- What is expected
Beginning with the line that contains "Task: estimate the DD-r²SCANH" in the material below, print each line exactly until the line that contains "Q: What does HSE06 give for hexagonal" has been printed, then stop.

-- Material for this task follows --

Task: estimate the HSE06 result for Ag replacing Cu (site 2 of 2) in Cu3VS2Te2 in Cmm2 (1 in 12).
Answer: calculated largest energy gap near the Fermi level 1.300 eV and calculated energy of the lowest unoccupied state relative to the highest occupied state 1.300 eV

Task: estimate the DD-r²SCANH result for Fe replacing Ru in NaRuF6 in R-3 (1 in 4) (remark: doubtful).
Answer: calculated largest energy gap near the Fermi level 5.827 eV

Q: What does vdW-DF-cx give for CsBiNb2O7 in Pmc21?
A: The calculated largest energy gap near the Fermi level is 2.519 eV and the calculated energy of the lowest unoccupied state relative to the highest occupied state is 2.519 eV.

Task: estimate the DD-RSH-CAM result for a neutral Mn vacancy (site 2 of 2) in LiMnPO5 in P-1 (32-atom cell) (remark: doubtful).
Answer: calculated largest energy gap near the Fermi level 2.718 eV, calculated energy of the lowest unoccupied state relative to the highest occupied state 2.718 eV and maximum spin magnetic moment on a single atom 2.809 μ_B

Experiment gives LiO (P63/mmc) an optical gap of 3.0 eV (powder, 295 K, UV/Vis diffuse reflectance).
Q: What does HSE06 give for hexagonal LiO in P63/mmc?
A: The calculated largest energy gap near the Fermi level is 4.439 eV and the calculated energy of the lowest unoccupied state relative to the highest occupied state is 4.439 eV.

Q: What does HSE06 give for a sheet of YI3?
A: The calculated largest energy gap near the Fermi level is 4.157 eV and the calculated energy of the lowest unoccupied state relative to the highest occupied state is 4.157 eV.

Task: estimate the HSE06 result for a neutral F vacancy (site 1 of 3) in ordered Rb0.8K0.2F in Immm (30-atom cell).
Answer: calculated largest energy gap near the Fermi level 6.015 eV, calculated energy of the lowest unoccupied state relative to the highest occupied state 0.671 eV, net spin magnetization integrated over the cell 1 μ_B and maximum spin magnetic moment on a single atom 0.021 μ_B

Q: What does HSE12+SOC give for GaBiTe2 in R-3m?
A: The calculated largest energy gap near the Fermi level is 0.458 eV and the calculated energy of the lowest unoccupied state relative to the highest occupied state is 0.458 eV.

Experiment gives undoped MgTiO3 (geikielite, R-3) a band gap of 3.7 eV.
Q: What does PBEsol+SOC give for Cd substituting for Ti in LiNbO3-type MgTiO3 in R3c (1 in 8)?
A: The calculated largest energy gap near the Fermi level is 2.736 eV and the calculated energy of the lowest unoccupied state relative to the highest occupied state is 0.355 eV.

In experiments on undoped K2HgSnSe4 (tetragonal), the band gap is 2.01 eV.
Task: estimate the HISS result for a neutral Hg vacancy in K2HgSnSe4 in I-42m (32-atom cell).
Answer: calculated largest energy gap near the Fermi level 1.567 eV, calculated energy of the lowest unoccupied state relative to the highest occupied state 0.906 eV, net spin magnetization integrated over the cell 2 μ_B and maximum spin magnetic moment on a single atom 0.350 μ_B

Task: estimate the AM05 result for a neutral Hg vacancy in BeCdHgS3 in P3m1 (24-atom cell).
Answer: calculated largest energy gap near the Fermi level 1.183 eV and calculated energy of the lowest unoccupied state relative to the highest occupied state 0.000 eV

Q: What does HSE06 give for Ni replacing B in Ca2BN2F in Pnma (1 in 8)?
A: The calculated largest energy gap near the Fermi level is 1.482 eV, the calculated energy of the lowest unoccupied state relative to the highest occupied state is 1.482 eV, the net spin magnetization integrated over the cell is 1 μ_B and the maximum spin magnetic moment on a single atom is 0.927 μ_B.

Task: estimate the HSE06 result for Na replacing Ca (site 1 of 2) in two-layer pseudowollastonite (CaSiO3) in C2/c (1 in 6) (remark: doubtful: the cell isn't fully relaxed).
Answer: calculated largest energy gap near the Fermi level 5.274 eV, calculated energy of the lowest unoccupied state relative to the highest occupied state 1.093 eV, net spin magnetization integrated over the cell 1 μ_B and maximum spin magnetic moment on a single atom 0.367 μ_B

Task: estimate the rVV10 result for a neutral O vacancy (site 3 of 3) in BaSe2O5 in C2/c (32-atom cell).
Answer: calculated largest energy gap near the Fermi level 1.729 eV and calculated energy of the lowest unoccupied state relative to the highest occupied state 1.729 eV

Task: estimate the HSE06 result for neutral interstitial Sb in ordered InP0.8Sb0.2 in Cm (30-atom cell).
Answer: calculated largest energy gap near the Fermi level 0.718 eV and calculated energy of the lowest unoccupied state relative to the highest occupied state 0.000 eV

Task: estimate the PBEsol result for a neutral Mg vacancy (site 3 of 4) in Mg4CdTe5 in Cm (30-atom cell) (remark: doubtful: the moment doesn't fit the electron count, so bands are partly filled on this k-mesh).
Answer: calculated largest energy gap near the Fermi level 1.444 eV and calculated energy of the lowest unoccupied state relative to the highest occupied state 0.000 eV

-- Material for this task concluded --

- Response below
Task: estimate the DD-r²SCANH result for Fe replacing Ru in NaRuF6 in R-3 (1 in 4) (remark: doubtful).
Answer: calculated largest energy gap near the Fermi level 5.827 eV

Q: What does vdW-DF-cx give for CsBiNb2O7 in Pmc21?
A: The calculated largest energy gap near the Fermi level is 2.519 eV and the calculated energy of the lowest unoccupied state relative to the highest occupied state is 2.519 eV.

Task: estimate the DD-RSH-CAM result for a neutral Mn vacancy (site 2 of 2) in LiMnPO5 in P-1 (32-atom cell) (remark: doubtful).
Answer: calculated largest energy gap near the Fermi level 2.718 eV, calculated energy of the lowest unoccupied state relative to the highest occupied state 2.718 eV and maximum spin magnetic moment on a single atom 2.809 μ_B

Experiment gives LiO (P63/mmc) an optical gap of 3.0 eV (powder, 295 K, UV/Vis diffuse reflectance).
Q: What does HSE06 give for hexagonal LiO in P63/mmc?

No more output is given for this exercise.